Have we just witnessed a U.S. military policy coup?
Barack Obama is set to reverse the first formal decision of his presidency today with the expected announcement that his Administration will restart Bush-era military tribunals for Guantánamo Bay detainees.
While still on the campaign trail, Mr Obama denounced the military commission system as “flawed”. He suspended them within hours of his inauguration in January, pending a review of the alternatives, and promised to close the detention camp on Cuba.
His decision to restart the tribunals – albeit with must stronger legal safeguards for defendants – has prompted protests from human rights groups while showing how difficult it is for Mr Obama to break completely with the policies of his predecessor.
Administration officials confirmed yesterday that the new legal framework, to be used for the trials of only the most prominent a-Qaeda suspects now at Guantánamo Bay, would include restrictions on the use of hearsay evidence against detainees.
The revisions would also reportedly ban evidence obtained through coercion, such as waterboarding and other enhanced CIA interrogation techniques.
The move would affect, among others, five detainees charged with having played key roles in the attacks of September 11, 2001, including the plot’s self-proclaimed mastermind, Khalid Sheikh Mohammed.
Republicans have fiercely assailed Mr Obama’s order to close Guantánamo Bay by late January next year, and Democrats have rejected a White House funding request to shutter the prison.
The camp, synonymous around the world with the excesses of Mr Bush’s “war on terror”, still holds 241 inmates from 30 different countries, according to the Pentagon.
For weeks, Republicans have attacked Mr Obama for ordering the facility’s closure and the suspension of military commissions, saying the President did not have a plan for what to do with the prisoners.
Senator John McCain, who spearheaded legislation creating the commissions, said such trials were the only adequate venue for trying suspected terrorists and that he was working with the White House on a way forward.
One Obama Administration official said that the President had consistently backed military commissions as an option to try detainees, but believed the version used by the Bush Administration did not have sufficient safeguards to ensure due process.

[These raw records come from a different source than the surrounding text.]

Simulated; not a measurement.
{"formula": "GaTaO4", "space_group": "C2/m", "property": "dielectric response", "method": {"name": "r²SCAN perturbation theory, at 0 K", "program": "dft", "known_error": "In our tests against measurements, in r²SCAN, electronic permittivities under 5, in transition metals' compounds, were typically 10% off (4 crystals), and static ones under 20 were 4% off (85, mostly measured at room temperature)."}, "notes": ["The indices and the reflectance, at normal incidence, hold well below the gap and above the vibrations, and the polarisability is by Clausius and Mossotti's relation. A single permittivity is a mean over directions, and the single index and the reflectance follow from the mean electronic permittivity. The principal indices are listed lowest first, and the birefringence is their spread.", "Tensors have x along a and y in the plane of a and b, and a Born tensor is that of the atom at its site's listed position, with a row for each direction of the field. An element's sites are numbered in the structure's order.", "The listed frequencies are harmonic, at Γ and transverse, with each degenerate set given once. Stability away from Γ wasn't calculated.", "The values leave out spin–orbit coupling.", "The remaining notes are on the crystal's structure and ground state.", "In a wide-gap oxide of Ti, V, Nb, Ta, Mo or W, the gap in r²SCAN is typically 0 to 15% below the measured edge of absorption, by our tests."], "caution": "The crystal's structure or ground state is in some doubt; see the notes after the results.", "structure": {"cell": {"a": 12.488, "b": 3.803, "c": 6.599, "beta": 107.87}, "sites": [["Ga", "4i", 0.1964, 0, 0.3129], ["Ta", "4i", 0.1045, 0, 0.7286], ["O", "4i", 0.0548, 0, 0.3678], ["O", "4i", 0.1382, 0, 0.0154], ["O", "4i", 0.2583, 0, 0.6459], ["O", "4i", 0.3632, 0, 0.2989]], "relaxed_in": "r²SCAN", "starting_structure": "a calculated one from the Open Quantum Materials Database"}, "values": {"static_permittivity": 13.2, "electronic_permittivity": 3.95, "ionic_permittivity": 9.26, "refractive_index": 1.99, "principal_refractive_indices": [1.937, 2.002, 2.021], "birefringence": 0.084, "reflectance_below_the_gap": 0.109, "electronic_polarisability_Å3_per_formula_unit": 8.82, "static_permittivity_tensor": [[12.9, 0, 1.0], [0, 15.5, 0], [1.0, 0, 11.3]], "electronic_permittivity_tensor": [[3.79, 0, 0.1], [0, 4.08, 0], [0.1, 0, 3.97]], "born_charges_e": [{"site": "Ga", "mean": 3.66, "tensor": [[3.84, 0, -0.37], [0, 3.22, 0], [-0.01, 0, 3.91]]}, {"site": "Ta", "mean": 5.76, "tensor": [[4.95, 0, 0.79], [0, 6.79, 0], [0.33, 0, 5.53]]}, {"site": "O1", "mean": -2.33, "tensor": [[-3.62, 0, -0.76], [0, -1.09, 0], [-0.62, 0, -2.29]]}, {"site": "O2", "mean": -2.12, "tensor": [[-1.0, 0, -0.14], [0, -1.16, 0], [0.07, 0, -4.2]]}, {"site": "O3", "mean": -2.3, "tensor": [[-2.46, 0, 0.44], [0, -2.53, 0], [0.21, 0, -1.91]]}, {"site": "O4", "mean": -2.65, "tensor": [[-1.71, 0, 0.04], [0, -5.22, 0], [0.02, 0, -1.03]]}], "infrared_active_frequencies_cm-1": [146, 216, 244, 256, 271, 277, 292, 344, 372, 428, 490, 497, 675, 790, 938], "permittivity_that_each_adds": [0.12, 0.56, 1.36, 1.27, 0.11, 0.89, 0.3, 0.61, 1.3, 0.49, 1.21, 0.27, 0.31, 0.24, 0.2], "other_optical_frequencies_cm-1": [88, 116, 142, 180, 182, 245, 257, 269, 297, 337, 407, 424, 484, 498, 551, 705, 779, 928], "highest_polar_longitudinal_frequency_cm-1": 1029}, "ground_state": {"method": "r²SCAN", "program": "dft", "energy_above_hull_meV_per_atom": 11, "magnetic_order": "none"}, "notes_on_the_results": {"notes": ["Of the 9.26 that the ions add to the mean permittivity, 1.36 comes from the vibration at 244 cm⁻¹ (kinetic energy 52% O and 45% Ga), 1.30 from that at 372 cm⁻¹ (88% O) and 1.27 from that at 256 cm⁻¹ (91% O). The lowest vibration that adds 0.1 or more is at 146 cm⁻¹ (62% Ga and 33% Ta), and adds 0.12. The polar vibrations' mean frequency, weighted by what each adds and taken over inverse squares, is 303 cm⁻¹.", "The lowest optical vibration's kinetic energy is 90% Ta, and the highest one's 97% O.", "The structure's symmetry forbids piezoelectricity.", "The remaining notes are on the crystal's structure and ground state.", "The crystal lies 11 meV per atom above another structure of this formula, one built by analogy with a form of InTaO₄, in space group P2/c."]}, "run_times": {"this_property": ["r²SCAN DFPT Γ-point phonons, permittivity and Born charges with their ground state (12 atoms, 72 k-points, further k-points of its own for the field's response): 40 s on 16 vCPUs (AMD EPYC)."]}}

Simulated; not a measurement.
{"formula": "Zn0.25Cd0.75TiO3", "space_group": "R-3", "property": "random alloy", "of": {"alloy": "Zn1-xCdxTiO3", "x": 0.75}, "method": {"name": "r²SCAN on a special quasirandom cell of 120 atoms, at 0 K and without the entropy of mixing; the gap is HSE06's without spin–orbit coupling, self-consistent on one k-point, plus what a dense mesh adds in the end members, and with degenerate band edges averaged", "program": "The DFT code, and icet 4.0 for the arrangement", "known_error": "In our tests on 35 oxides of early transition metals to which it gave over 4 eV, HSE06's gap was always wider than the measured one, mostly an edge of absorption, by 1.0 eV on average; in 15 alloys, mostly of tetrahedral semiconductors, its bowing was 0.2 eV off on average."}, "notes": ["A point with no name holds a band edge of an end member, and in the alloy may lie on a valley's slope.", "In our tests two codes' mixing energies differed by up to 1.3 meV per atom, which here would be 0.03 eV in the interaction parameter.", "The distances are means over each shared site's 6 nearest atoms.", "The formation energy is relative to hcp Cd, hcp Zn, ω-Ti (lower in r²SCAN than its usual form) and O₂ molecules.", "Coordinates of k are in the reciprocal axes of the conventional cell."], "structure": {"cell": {"a": 5.21, "c": 14.611}, "sites": [[{"Zn": 0.25, "Cd": 0.75}, "6c", 0, 0, 0.1364], ["Ti", "6c", 0, 0, 0.3516], ["O", "18f", 0.0118, 0.3844, 0.9247]], "relaxed_in": "r²SCAN", "starting_structure": "one between the relaxed ZnTiO3 and CdTiO3, both begun in the structure of ZnTiO3, which is a calculated one from the Materials Project"}, "values": {"band_gap_eV": 4.74, "band_gap_with_spin_orbit_eV": 4.74, "gap_type": "indirect", "valence_top_at": "near k = (0.52, −0.42, 0.21)", "conduction_bottom_at": "near k = (0, 0.29, 0.14)", "least_direct_gap_eV": 4.87, "gaps_to_the_conduction_edge_at_other_points_eV": {"near k = (0.09, 0.39, 0.33)": 4.82, "near k = (0.13, 0.11, 0.35)": 4.85, "Γ": 4.91, "near k = (0, 0, 0.52)": 5.02}, "bowing_at_this_x_eV": -0.03, "end_members_gaps_in_this_structure_eV": {"ZnTiO3": 4.77, "CdTiO3": 4.67}, "mixing_energy_meV_per_atom": 10.1, "interaction_parameter_eV_per_shared_site": 0.269, "formation_energy_eV_per_atom": -2.564, "density_g_per_cm3": 5.7, "volume_Å3_per_atom": 11.45, "volume_above_vegards_law_percent": 0.2, "mean_nearest_neighbour_distances_Å": {"Zn–O": 2.19, "Cd–O": 2.3}}, "ground_state": {"method": "r²SCAN", "program": "dft", "energy_above_hull_meV_per_atom": 12}, "notes_on_the_results": {"notes": ["The bowing is of the gap from near k = (0.52, −0.42, 0.21) to near k = (0, 0.29, 0.14), which is 4.89 eV in ZnTiO3 and 4.68 in CdTiO3.", "The structure is the supercell's average, in ZnTiO3's symmetry, and the atoms lie up to 0.17 Å from its sites. A learned potential took the relaxation's first steps, and DFT finished it."]}, "run_times": {"this_property": ["r²SCAN single point, 2 runs (10 atoms): 6 s (432 k-points) and 9 s (98 k-points, spin-polarised) on 4 vCPUs (Intel Xeon).", "r²SCAN relaxation (10 atoms, 98 k-points, 5 steps): 7 s on 4 vCPUs (Intel Xeon 6975P-C).", "r²SCAN single point with band energies, 3 runs (10 atoms, 98 k-points): from 5 s (bands at 30 k-points) to 11 s (bands at 31 k-points) on 4 vCPUs (Intel Xeon), summing to 23 s.", "The learned potential PET-MAD, first guess at the structure, which DFT may not use (10 atoms): 13 s on 4 vCPUs (AMD EPYC).", "r²SCAN single point, 4 runs (10 atoms): from 8 s (98 k-points, spin-polarised) to 12 s (96 k-points) on 4 vCPUs, summing to 42 s.", "r²SCAN relaxation (10 atoms, 98 k-points, 6 steps): 12 s on 4 vCPUs (Intel Xeon).", "r²SCAN relaxation (120 atoms, 2×2×2 k-mesh, 5 steps): 2.2 min on 16 vCPUs (Intel Xeon).", "r²SCAN single point with band energies, 5 runs (10 atoms): from 6 s (12 k-points, bands at 6 k-points) to 16 s (98 k-points, bands at 92 k-points) on 4 vCPUs (Intel Xeon), summing to 54 s.", "r²SCAN single point with band energies (120 atoms, 1 k-point, bands at 14 k-points): 58 s on 16 vCPUs (AMD EPYC).", "The learned potential PET-MAD, relaxations of the shaken end members, with the choice of their supercell (120 atoms): 42 s on 4 vCPUs (AMD EPYC).", "HSE06 single point with band energies, 4 runs (10 atoms, bands at 6 k-points): from 11 s (50 k-points) to 29 s (12 k-points) on 16 vCPUs (Intel Xeon), summing to 77 s.", "icet and the learned potential PET-MAD, search for a special quasirandom structure, and its relaxation to start DFT from (120 atoms): 55 s on 4 vCPUs (AMD EPYC).", "r²SCAN+SOC single point with band energies, 2 runs (10 atoms, 12 k-points, bands at 6 k-points): 13 to 14 s each on 4 vCPUs (Intel Xeon).", "HSE06 single point with unfolded bands (120 atoms, 1 k-point, bands at 6 k-points): 58 min on 16 vCPUs (Intel Xeon).", "Together these used 17 vCPU-hours.", "Its runs, timed or not, include those on its pure end members."]}}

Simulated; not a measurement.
{"property": "structure and energy of a dislocation's core", "host": "Rh", "host_structure": "fcc", "dislocation": "1/2⟨110⟩ 60° dislocation", "burgers_vector": "1/2⟨110⟩, 2.67 Å long", "line": "⟨110⟩", "glide_plane": "{111}", "series": "The 1/2⟨110⟩ 60° dislocation by host and by form, and the dislocations of Rh.", "cell": "A periodic cell of 210 atoms, 2.7 Å long along the line, has two straight dislocations of opposite sign. Each lies 24 Å from the nearest other, and the cell was strained to cancel its mean normal stresses across the line, which leaves shear stresses of up to 1.8 GPa. Like dislocations repeat every 41 Å on a glide plane, which makes a split or spread core narrower than a lone one.", "method": "Plane-wave PAW DFT, at 0 K, with no vibrations or spin–orbit coupling. Every run has a cutoff of 330 eV (the middle of its fade, and below the program's default for many elements), with the DFT code's larger frozen core for Rh, and Gaussian smearing of 0.25 eV. PBEsol relaxed the structures, at its own lattice. The values in r²SCAN and RPBE are single points on those, scaled to each one's own volume. Each supercell's energy follows the DFT code's search for lower electronic states, magnetic ones included. Forces are under 0.005 eV/Å on a 1×1×6 k-mesh that is shifted by a quarter step. The final energies are on half-shifted meshes, of 2×2×14 in PBEsol, r²SCAN and RPBE.", "search": "Classical potentials, fitted to other crystals of this sort or to this one, relaxed 60 starts from elasticity, some after heating. DFT relaxed 2 of their lowest results. Only neutral cells of this period were tried.", "definition": "Energies are for each Å of one dislocation, as the mean of the two. The excess is over the same atoms in the perfect crystal, and depends on this cell. The core's energy is that less the array's anisotropic elastic energy, for unsplit dislocations with a core radius of b. So it includes the splitting, whose width this cell sets. The excess volume is the cell's over the crystal's for the same atoms, at the crystal's length along the line.", "known_errors": "Three cores were compared with electron micrographs, within a check that failed on semiconductors. r²SCAN makes Al's Lomer core compact, as seen. In PBEsol, Ti's prismatic edge is 7% too narrow, and the partials of Al's 60° dislocation are 24% too far apart (18–36% by other fits, with 30% allowed). Energies, bond lengths and all other cores, including every bcc one, are unchecked. In 8 split or spread cores, a cell with about a third fewer atoms raised the core's energy by 0.02 eV/Å (13%) on average, so a lone dislocation's is probably lower still. In 48 tests of r²SCAN, PBEsol and RPBE on small cells, these settings gave forces within 0.5% of those at 600 eV with the default cores.", "excess_energy_eV_per_ang": {"PBEsol": 1.513, "r²SCAN": 1.449, "RPBE": 1.287}, "agreement": "They span 0.226 eV/Å, or 16% of their mean size.", "in_PBEsol": {"core_energy_eV_per_ang": 0.237, "elastic_energy_eV_per_ang": 1.276, "prefactor_K_eV_per_ang": 0.763, "excess_volume_ang3_per_ang": 2.6, "crystal": {"lattice_ang": {"a": 3.781}, "stiffness_GPa": {"C11": 465, "C12": 206, "C44": 209}}}, "structure_in_PBEsol": {"about": "z is along the line, and y normal to {111}. The atoms nearest to a core are given as element, x, y and z in Å from its middle, and Löwdin charge in e (less the cell's mean).", "cell_ang": [[40.69, 0.0, -0.67], [1.2, 26.22, 0.69], [0.0, 0.0, 2.67]], "one of the two cores": {"atoms_unlike_the_crystal's_by_common_neighbour_analysis_in_2.67_ang_of_line": {"hcp": 7, "other": 3}, "least_and_greatest_Voronoi_volume_percent_over_the_crystal's": [-3.2, 7.3], "x_ang_at_which_the_edge_component's_slip_reaches_10_25_50_75_and_90_percent": [-9.9, -5.7, -1.5, 4.7, 9.3], "atoms": ["Rh -0.70 -0.92 0.07 -0.01", "Rh 1.52 -0.89 1.36 -0.01", "Rh -2.90 -0.95 1.44 -0.01", "Rh 3.75 -0.88 2.59 -0.01", "Rh -0.18 1.31 1.54 0.00", "Rh 2.25 1.33 0.25 0.00", "Rh -2.67 1.30 0.19 -0.01", "Rh -5.08 -0.90 0.12 -0.01", "Rh 5.99 -0.86 1.11 -0.01", "Rh 4.68 1.38 1.72 -0.01", "Rh -5.21 1.36 1.52 -0.01", "Rh -7.29 -0.78 1.46 -0.01", "Rh 8.23 -0.75 2.31 -0.01", "Rh 7.14 1.43 0.65 -0.01", "Rh -7.67 1.46 0.18 0.00", "Rh -9.53 -0.65 0.13 -0.01", "Rh 10.50 -0.64 0.89 0.00", "Rh 9.53 1.51 2.08 0.00", "Rh -10.06 1.57 1.52 0.00", "Rh -11.80 -0.55 1.47 0.00", "Rh 0.07 -3.12 1.30 0.01", "Rh 2.30 -3.10 2.58 0.00", "Rh -2.16 -3.14 0.01 0.00", "Rh 12.78 -0.56 2.17 0.00", "Rh 4.54 -3.07 1.17 0.00", "Rh -4.40 -3.11 1.37 0.00", "Rh 11.88 1.59 0.76 0.00", "Rh -6.64 -3.02 0.06 0.00", "Rh -1.11 3.44 0.32 0.00", "Rh 6.80 -3.00 2.41 0.00", "Rh 1.34 3.46 1.70 0.00", "Rh -12.43 1.66 0.17 0.00", "Rh -14.09 -0.48 0.13 0.00", "Rh -3.56 3.45 1.62 0.00", "Rh 3.77 3.49 0.46 0.01", "Rh -8.88 -2.90 1.41 0.00", "Rh 9.06 -2.90 0.98 0.00", "Rh 15.08 -0.49 0.81 0.00", "Rh -5.98 3.54 0.26 0.00", "Rh 6.21 3.54 1.95 0.00"]}}, "run_times": ["PBEsol relaxations of a clean dipole's atoms and cell, in the DFT code, 2 runs (210 atoms): 1,614 to 1,819 s each on 16 vCPUs (AMD EPYC).", "PBEsol single point of a clean dipole, with a search for lower electronic states, in the DFT code (210 atoms): 55 s on one H200.", "r²SCAN single point of a clean dipole, with a search for lower electronic states, in the DFT code (210 atoms): 107 s on one H100.", "RPBE single point of a clean dipole, with a search for lower electronic states, in the DFT code (210 atoms): 67 s on one H200."]}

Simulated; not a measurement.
{"formula": "Rb3RhF7", "space_group": "Cm", "property": "orbital make-up of the electronic states", "method": {"name": "r²SCAN, with Löwdin's projections of the states", "program": "our DFT code", "known_error": "In our tests on 61 crystals, our DFT code and VASP agreed within 0.05 eV on a centre and 1 point on a share nine times in ten, but another choice of orbitals often changes a share by 10 to 60% of itself, and typically moves a centre by 0.1 eV, or by 0.3 for an early metal's d and 0.7 for a metal's p."}, "notes": ["Our DFT code projects the states on free atoms' orbitals, made orthogonal by Löwdin's method, and our own script averages over energy, so counts and shares are approximate.", "A shell's centre is the mean energy of the middle 80% of its filled states, over all its element's atoms, and its marks are the means around their 10% and 90% points. Its count includes its share of the bonds, so a formally empty shell has one too.", "What a shell has below the lowest energy that is counted, as in the 2s bands of N, O and F, is left out, so its count can be short.", "Energies are from the valence-band top, and states are counted down to −12 eV, or −17 for Rb 4p. A shell may have gaps between its marks, so its centre is a mean and needn't be a level. Weight in a distant band can pull a mark far out, and the centre too.", "The shares of the highest filled and the lowest empty state are means over any states that are degenerate with them. Those within 0.3 eV can differ, since a flatter band nearby can outweigh that state.", "The rest of the states lies in shells that aren't named, such as most elements' outer s, or in no orbital, as between the atoms. Most metals' empty p shells aren't projected on, so their neighbours' counts and shares take in part of that weight.", "These states are calculated without spin–orbit coupling, which would split Rb 4p.", "The remaining notes are on the crystal's structure and ground state.", "r²SCAN can choose the wrong magnetic order, or give one to a crystal that really has none."], "caution": "The crystal's structure or ground state is in some doubt; see the notes after the results.", "values": {"filled_shells": {"Rb 4p": {"electrons_per_atom": 6.0, "centre_eV": -8.6, "lower_mark_eV": -8.8, "upper_mark_eV": -8.2}, "Rh 4d": {"electrons_per_atom": 6.6, "centre_eV": -3.29, "lower_mark_eV": -6.3, "upper_mark_eV": -0.1}, "F 2p": {"electrons_per_atom": 5.6, "centre_eV": -3.18, "lower_mark_eV": -5.5, "upper_mark_eV": -0.8}}, "shares_within_0.3_eV_of_the_valence_band_top_percent": {"Rh 4d": 61, "F 2p": 37, "the rest": 2}, "shares_within_0.3_eV_of_the_conduction_band_bottom_percent": {"Rh 4d": 68, "F 2p": 30, "the rest": 2}, "shares_of_the_highest_filled_state_percent": {"Rh 4d": 60, "F 2p": 39, "the rest": 2}, "shares_of_the_lowest_empty_state_percent": {"Rh 4d": 69, "F 2p": 29, "the rest": 2}, "other_spins_edge_below_the_valence_band_top_eV": 0.29, "other_spins_edge_above_the_conduction_band_bottom_eV": 2.28, "top_and_bottom_have_opposite_spins": false}, "structure": {"cell": {"a": 7.814, "b": 8.012, "c": 6.711, "beta": 89.45}, "sites": [["Rb", "2a", 0, 0, 0], ["Rb", "4b", 0.2536, 0.2531, 0.533], ["Rh", "2a", 0.4852, 0, 0.0384], ["F", "2a", 0.3179, 0, 0.2564], ["F", "2a", 0.6509, 0, 0.8174], ["F", "2a", 1.0081, 0, 0.5824], ["F", "4b", 0.109, 0.3321, 0.1753], ["F", "4b", 0.3594, 0.1672, 0.9031]], "relaxed_in": "r²SCAN", "starting_structure": "a calculated one from the Alexandria database"}, "ground_state": {"method": "r²SCAN", "program": "our DFT code", "energy_above_hull_meV_per_atom": 39, "magnetic_order": "ferromagnetic", "kind_of_order_is_decided_in_this_method": false}, "notes_on_the_results": {"notes": ["The highest energy at which Rb 4p holds most of the states is −8.18 eV, and the next band begins 1.55 eV above that.", "The remaining notes are on the crystal's structure and ground state.", "The crystal's relaxation moved far from the starting structure.", "The magnetic order is undecided, since the lowest states are too close to rank with confidence.", "Without a U, the gap in r²SCAN of a compound with moments on an open d shell can be several times too narrow.", "The ground state leaves out spin–orbit coupling, which is strong on Rh, and can change or remove the moments, and with them the order and any gap."]}, "run_times": {"this_property": ["Our DFT code, r²SCAN single point with density of states (11 atoms, 180 k-points, 900-point k-mesh for the density of states, spin-polarised): 2.0 min on 16 vCPUs (Intel Xeon)."]}}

That system only convicted three detainees in eight years.
Some rights groups have called on the Administration to prosecute al-Qaeda detainees in the regular US court system, but opponents have warned that evidence, possibly obtained under coercion, would not stand up. US Department of Justice memos released in April revealed that Sheikh Mohammed was waterboarded 183 times in a single month.
“The Obama Administration shouldn’t tinker with a fundamentally flawed system,” said Stacy Sullivan, counter-terrorism adviser for Human Rights Watch (HRW). “Reviving the military commissions would strip much of the meaning from closing Guantánamo.”
Tom Parker of Amnesty International said the President would be making “a disastrous misstep” if he revived the commissions after blasting them as “an enormous failure” on the campaign trail last year.
Some of Mr Obama’s liberal backers have already registered outrage this week after the President decided to try to block the release of more photos of abuse of prisoners in Iraq and Afghanistan at US facilities, fearing they could expose American troops to reprisals abroad.
That decision, critics have argued, has thrown into question Mr Obama’s promised new era of transparency and respect for the rule of law.
David Axelrod, one of the President’s closest advisers, countered that Mr Obama’s “positions on transparency and public disclosure are strong and well known.
“But they’re not without limit,” he said.